I stupidly ordered a product called Resveratrol online while possessed by demons. I tried to reply to my order confirmation email immediately that I didn't want the product. Apparently it was sent from an automatic reply generator as I never heard from them. About a week later, the product arrived with no return address. Instructions to return the product gave an address to send product but also said I needed special instructions about how to return it properly. I tried to call the company during a lunch hour at work and was put on hold for more than 20 minutes. I had to hang up to get back to work. Then tried calling within the specified PST hours. Turns out the hours were EST. Even when I called during EST hours, I got a recording saying company was closed for the day.
Nearing my deadline to avoid being charged, I sent the product back without my return code. The only smart thing I did was get a delivery confirmation from the USPS which gave me some leverage with customer service when I finally did get through to protest charges for the resveratrol AND something called Live Lean for Life, an online "product" / website for dieters. Total charges $64.95 for the one month supply of resveratrol and $24.95 for the website thingy that apparently I agreed to in my initial stupidity.
The membership to Live Lean for Life occurs at the bottom of the small print in the initial order. You agree to a recurring monthly charge (in addition to the your $64.95 subscription to resveratrol) when you order the resveratrol.
My biggest complaint:
OK. I was stupid here. That part is painfully clear.
Lesson one: Don't buy dumb stuff online that you didn't seek out yourself (this product appeared in a pop up
Lesson two: Read the small print. I was tricked here because I didn't read all the way to the bottom of my "agreement." The Live Lean for Life junk was way at the bottom of the agreement.
But I think it's totally unethical to demand that a customer needs to get special instructions from the company to return the product. Customer service at the company told me that some folks wait 2 hours for attendants to help them. So I was expected to wait 2 hours? Not fair.
Also not fair, that the customer gets tricked into two acts of stupidity at once. Even though I never accessed the website and never even knew what their "product" was, I was still swept into membership.
After a fairly irate conversation with "Kim" at Customer Service for Live Lean for Life, and after proving with my USPS delivery confirmation that I had returned the product, she was able to remove the $64.95 charge for the resveratrol.
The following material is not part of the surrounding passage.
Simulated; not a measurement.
{"formula": "MnTe", "space_group": "F-43m", "property": "dielectric response", "method": {"name": "r²SCAN+rVV10 finite displacements for the vibrations and the Born charges, by forces and Berry phases, and PBEsol+U (U = 3.9 eV on Mn) perturbation theory for the electronic permittivity, at 0 K, in its magnetic order and averaged over that order's domains", "program": "dft", "known_error": "In our tests on magnetic insulators, nearly all with a U, PBEsol's electronic permittivity on its own structures was typically 17% above the measured one (17 crystals, whose mean errors ran from 5 to 40%), and in CrN, where it stood in as it does here, both permittivities were about 35% above those of one measured film."}, "notes": ["The indices and the reflectance, at normal incidence, hold well below the gap and above the vibrations, and the polarisability is by Clausius and Mossotti's relation.", "The listed frequencies are harmonic, at Γ and transverse, with each degenerate set given once. Stability away from Γ wasn't calculated.", "The static permittivity is for a cell that keeps its shape, so it leaves out any part from a piezoelectric strain.", "The values leave out spin–orbit coupling.", "The remaining notes are on the crystal's structure and ground state.", "Without a U, the gap in r²SCAN+rVV10 of a compound with moments on an open d shell can be several times too narrow.", "With spin–orbit coupling a gap in r²SCAN+rVV10 is usually too narrow, so it needn't be nearer the real one than the gap without.", "r²SCAN+rVV10 can choose the wrong magnetic order, or give one to a crystal that really has none."], "caution": "Some of these results are doubtful; see the notes after them.", "structure": {"cell": {"a": 6.272}, "sites": [["Mn", "4a", 0, 0, 0], ["Te", "4c", 0.25, 0.25, 0.25]], "relaxed_in": "r²SCAN+rVV10", "starting_structure": "a calculated one from the Open Quantum Materials Database"}, "values": {"static_permittivity": 8.7, "electronic_permittivity": 6.75, "ionic_permittivity": 1.95, "refractive_index": 2.6, "principal_refractive_indices": [2.598, 2.598, 2.598], "birefringence": 0.0, "reflectance_below_the_gap": 0.197, "electronic_polarisability_Å3_per_formula_unit": 9.68, "static_permittivity_tensor": [[8.7, 0, 0], [0, 8.7, 0], [0, 0, 8.7]], "electronic_permittivity_tensor": [[6.75, 0, 0], [0, 6.75, 0], [0, 0, 6.75]], "born_charges_e": [{"site": "Mn", "mean": 1.85}, {"site": "Te", "mean": -1.85}], "infrared_active_frequencies_cm-1": [191], "permittivity_that_each_adds": [1.95], "other_optical_frequencies_cm-1": [], "highest_polar_longitudinal_frequency_cm-1": 217}, "measured": ["Measured on MnTe (hexagonal, P63/mmc): electronic permittivity 11.5 (single crystal, 300 K, unpolarised light, Kramers-Kronig of IR reflectance).", "Measured on MnTe (F-43m): highest zone-centre phonon 190 cm⁻¹ (film, 17 K, Raman scattering).", "Measured on MnTe (P63/mmc): refractive index 3.26 (at 589 nm).", "Measured on MnTe (hexagonal, P63/mmc): static permittivity 19.3 (single crystal, 300 K, unpolarised light, Kramers-Kronig of IR reflectance)."], "ground_state": {"method": "r²SCAN+rVV10", "program": "dft", "energy_above_hull_meV_per_atom": 29, "magnetic_order": "antiferromagnetic"}, "notes_on_the_results": {"notes": ["Those differ slightly, which adds to the error of any difference between the runs, and can by itself fail a check.", "Perturbation theory here doesn't take r²SCAN with spin, so the electronic permittivity is PBEsol+U's, on the same structure. HSE06 gave no electronic permittivity. The response to a field didn't converge with the k-points of our usual mesh, and no finer one was run. So PBEsol stood in for HSE06, with a U of 3.9 eV on Mn. In our tests PBEsol+U's value was 8 to 34% above HSE06's in seven magnets, and 81% in one with a narrow gap, so it doesn't compare well with another crystal's in HSE06.", "The ions' part of the static permittivity comes from the vibration at 191 cm⁻¹, whose kinetic energy is 70% Mn and 30% Te.", "For comparison, the crystal was relaxed again and calculated wholly in PBEsol, with a U of 3.9 eV on Mn, without dispersion forces. Its volume there is 3.7% larger. Its gap on the k-mesh is then 2.27 eV. That gives a mean electronic permittivity of 6.64 and a static one of 8.61, with the lowest vibration at 187 cm⁻¹. That relaxation, and any run in PBEsol with phonons or Berry phases, count in this record's times, but not in its values.", "A separate calculation in HSE06, on the structure that is given, and free to go on to a finer k-mesh, gave a mean electronic permittivity of 6.10.", "The remaining notes are on the crystal's structure and ground state.", "The crystal lies 29 meV per atom above another structure of this formula, one from our own calculations in space group P4/nmm.", "Another structure of this formula, a measured one (COD 1537607) in space group P6_3/mmc, lies 17 meV per atom below the crystal.", "In its magnetic order, a distortion strains the crystal by up to 0.4%, which is averaged out in the structure that is given."]}, "run_times": {"this_property": ["r²SCAN+rVV10 finite-difference Γ-point phonons with their ground state (8 atoms, 75 k-points, spin-polarised): 26 s on one H100 GPU.", "r²SCAN+rVV10 single point with Berry-phase polarisation (8 atoms, 5×5×5 k-mesh, spin-polarised): 17 s on 4 vCPUs (Intel Xeon).", "r²SCAN+rVV10 single point with Berry-phase polarisation, 4 runs (8 atoms, 5×5×5 k-mesh, spin-polarised): 15 to 31 s each on 16 vCPUs, summing to 90 s.", "HSE06 single point (8 atoms, 16 k-points, spin-polarised): 19 s on 16 vCPUs (Intel Xeon).", "HSE06 DFPT permittivity and Born charges with their ground state (8 atoms, 16 k-points, spin-polarised): 13 min on 16 vCPUs (Intel Xeon).", "PBEsol+U single point, 3 runs (8 atoms, spin-polarised): from 8 s (36 k-points) to 23 s (147 k-points) on 4 vCPUs, summing to 43 s.", "PBEsol+U single point with band energies, 4 runs (8 atoms, 147 k-points, spin-polarised): from 12 s (bands at 3 k-points) to 51 s (bands at 39 k-points) on 4 vCPUs, summing to 2.0 min.", "PBEsol+U DFPT permittivity and Born charges with their ground state (8 atoms, 16 k-points, spin-polarised): 2.4 min on 4 vCPUs (Intel Xeon).", "PBEsol+U DFPT permittivity and Born charges with their ground state (8 atoms, 75 k-points, further k-points of its own for the field's response, spin-polarised): 28 s on 16 vCPUs (Intel Xeon).", "PBEsol+U relaxation (8 atoms, 36 k-points, spin-polarised, 5 steps): 16 s on 4 vCPUs (AMD EPYC).", "PBEsol+U DFPT Γ-point phonons, permittivity and Born charges with their ground state (8 atoms, 75 k-points, further k-points of its own for the field's response, spin-polarised): 55 s on 16 vCPUs (Intel Xeon).", "Together these used 4.8 vCPU-hours and 26 s of an H100."]}}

I had to be very insistent (aka "there's no need for profanity, ma'm.").
Kim also cancelled my membership to both entities, resveratrol and the website diet service Live Lean for Life.
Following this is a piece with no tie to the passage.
0.8333, 0.3215], ["H", 0.0, 0.3333, 0.3215], ["Si", 0.0012, 0.5011, 0.9999], ["Si", 0.1709, 0.844, 0.999], ["Si", 0.9974, 0.9954, 0.9999], ["Si", 0.1649, 0.335, 0.9992], ["Si", 0.3353, 0.6704, 0.9995], ["Si", 0.3439, 0.1722, 0.0014], ["Si", 0.5014, 0.5035, 0.9998], ["Si", 0.6702, 0.8403, 0.9976], ["Si", 0.4948, 0.9967, 0.9988], ["Si", 0.6668, 0.3374, 0.0014], ["Si", 0.8386, 0.6714, 0.001], ["Si", 0.83, 0.171, 0.0015], ["C", 0.1679, 0.672, 0.0114], ["C", 0.3351, 0.0029, 0.0139], ["C", 0.1687, 0.1673, 0.0105], ["C", 0.3322, 0.5011, 0.0121], ["C", 0.5026, 0.8348, 0.0122], ["C", 0.5028, 0.3401, 0.0144], ["C", 0.669, 0.6718, 0.0118], ["C", 0.8347, 0.0038, 0.0125], ["C", 0.6616, 0.1663, 0.0131], ["C", 0.8353, 0.5025, 0.0127], ["C", 0.0033, 0.8359, 0.014], ["C", 0.0009, 0.3354, 0.0137], ["Si", 0.1669, 0.668, 0.0511], ["Si", 0.3337, 0.0001, 0.052], ["Si", 0.1667, 0.1666, 0.0511], ["Si", 0.3329, 0.5002, 0.0514], ["Si", 0.5008, 0.8337, 0.0512], ["Si", 0.5005, 0.3346, 0.0524], ["Si", 0.6668, 0.668, 0.0512], ["Si", 0.8331, 0.0001, 0.0515], ["Si", 0.665, 0.1659, 0.0518], ["Si", 0.8338, 0.5004, 0.0518], ["Si", 0.001, 0.8339, 0.0521], ["Si", 0.0005, 0.3338, 0.052], ["C", 0.1667, 0.5, 0.0646], ["C", 0.3333, 0.8333, 0.0646], ["C", 0.1667, 1.0, 0.0646], ["C", 0.3333, 0.3333, 0.0646], ["C", 0.5, 0.6667, 0.0646], ["C", 0.5, 0.1667, 0.0646], ["C", 0.6667, 0.5, 0.0646], ["C", 0.8333, 0.8333, 0.0646], ["C", 0.6667, 1.0, 0.0646], ["C", 0.8333, 0.3333, 0.0646], ["C", 0.0, 0.6667, 0.0646], ["C", 0.0, 0.1667, 0.0646], ["Si", 0.1667, 0.5, 0.1036], ["Si", 0.3333, 0.8333, 0.1036], ["Si", 0.1667, 1.0, 0.1036], ["Si", 0.3333, 0.3333, 0.1036], ["Si", 0.5, 0.6667, 0.1036], ["Si", 0.5, 0.1667, 0.1036], ["Si", 0.6667, 0.5, 0.1036], ["Si", 0.8333, 0.8333, 0.1036], ["Si", 0.6667, 1.0, 0.1036], ["Si", 0.8333, 0.3333, 0.1036], ["Si", 0.0, 0.6667, 0.1036], ["Si", 0.0, 0.1667, 0.1036], ["C", 0.1667, 0.6667, 0.1165], ["C", 0.3333, 0.0, 0.1165], ["C", 0.1667, 0.1667, 0.1165], ["C", 0.3333, 0.5, 0.1165], ["C", 0.5, 0.8333, 0.1165], ["C", 0.5, 0.3333, 0.1165], ["C", 0.6667, 0.6667, 0.1165], ["C", 0.8333, 0.0, 0.1165], ["C", 0.6667, 0.1667, 0.1165], ["C", 0.8333, 0.5, 0.1165], ["C", 0.0, 0.8333, 0.1165], ["C", 0.0, 0.3333, 0.1165], ["Si", 0.1667, 0.6667, 0.1554], ["Si", 0.3333, 0.0, 0.1554], ["Si", 0.1667, 0.1667, 0.1554], ["Si", 0.3333, 0.5, 0.1554], ["Si", 0.5, 0.8333, 0.1554], ["Si", 0.5, 0.3333, 0.1554], ["Si", 0.6667, 0.6667, 0.1554], ["Si", 0.8333, 0.0, 0.1554], ["Si", 0.6667, 0.1667, 0.1554], ["Si", 0.8333, 0.5, 0.1554], ["Si", 0.0, 0.8333, 0.1554], ["Si", 0.0, 0.3333, 0.1554], ["C", 1.0, 0.5, 0.1682], ["C", 0.1667, 0.8333, 0.1682], ["C", 0.0, 0.0, 0.1682], ["C", 0.1667, 0.3333, 0.1682], ["C", 0.3333, 0.6667, 0.1682], ["C", 0.3333, 0.1667, 0.1682], ["C", 0.5, 0.5, 0.1682], ["C", 0.6667, 0.8333, 0.1682], ["C", 0.5, 1.0, 0.1682], ["C", 0.6667, 0.3333, 0.1682], ["C", 0.8333, 0.6667, 0.1682], ["C", 0.8333, 0.1667, 0.1682], ["Si", 1.0, 0.5, 0.2072], ["Si", 0.1667, 0.8333, 0.2072], ["Si", 0.0, 0.0, 0.2072], ["Si", 0.1667, 0.3333, 0.2072], ["Si", 0.3333, 0.6667, 0.2072], ["Si", 0.3333, 0.1667, 0.2072], ["Si", 0.5, 0.5, 0.2072], ["Si", 0.6667, 0.8333, 0.2072], ["Si", 0.5, 1.0,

Still got stuck paying the $24.95 for the website crap that I never purposefully ordered.
There should be some laws that protect consumers a bit better. The bottom line should be, if the customer never uses the product and returns it unused a full refund should be in order. The normal 30 day return policy seems reasonable here.
Also customers should not be expected to wait on hold for unreasonable amounts of time to get some special instructions for returns. How to return a product or refuse services should be easy and accessible with the original product or in the order confirmation email.
I am happy to advocate for these changes in any way I can.
In the meantime, I am content to offer my experience with Live Lean for Life as a warning to others.
Live Lean for Life could resolve this matter with me by refunding the $24.95 for the Live Lean for Life membership that I never accessed.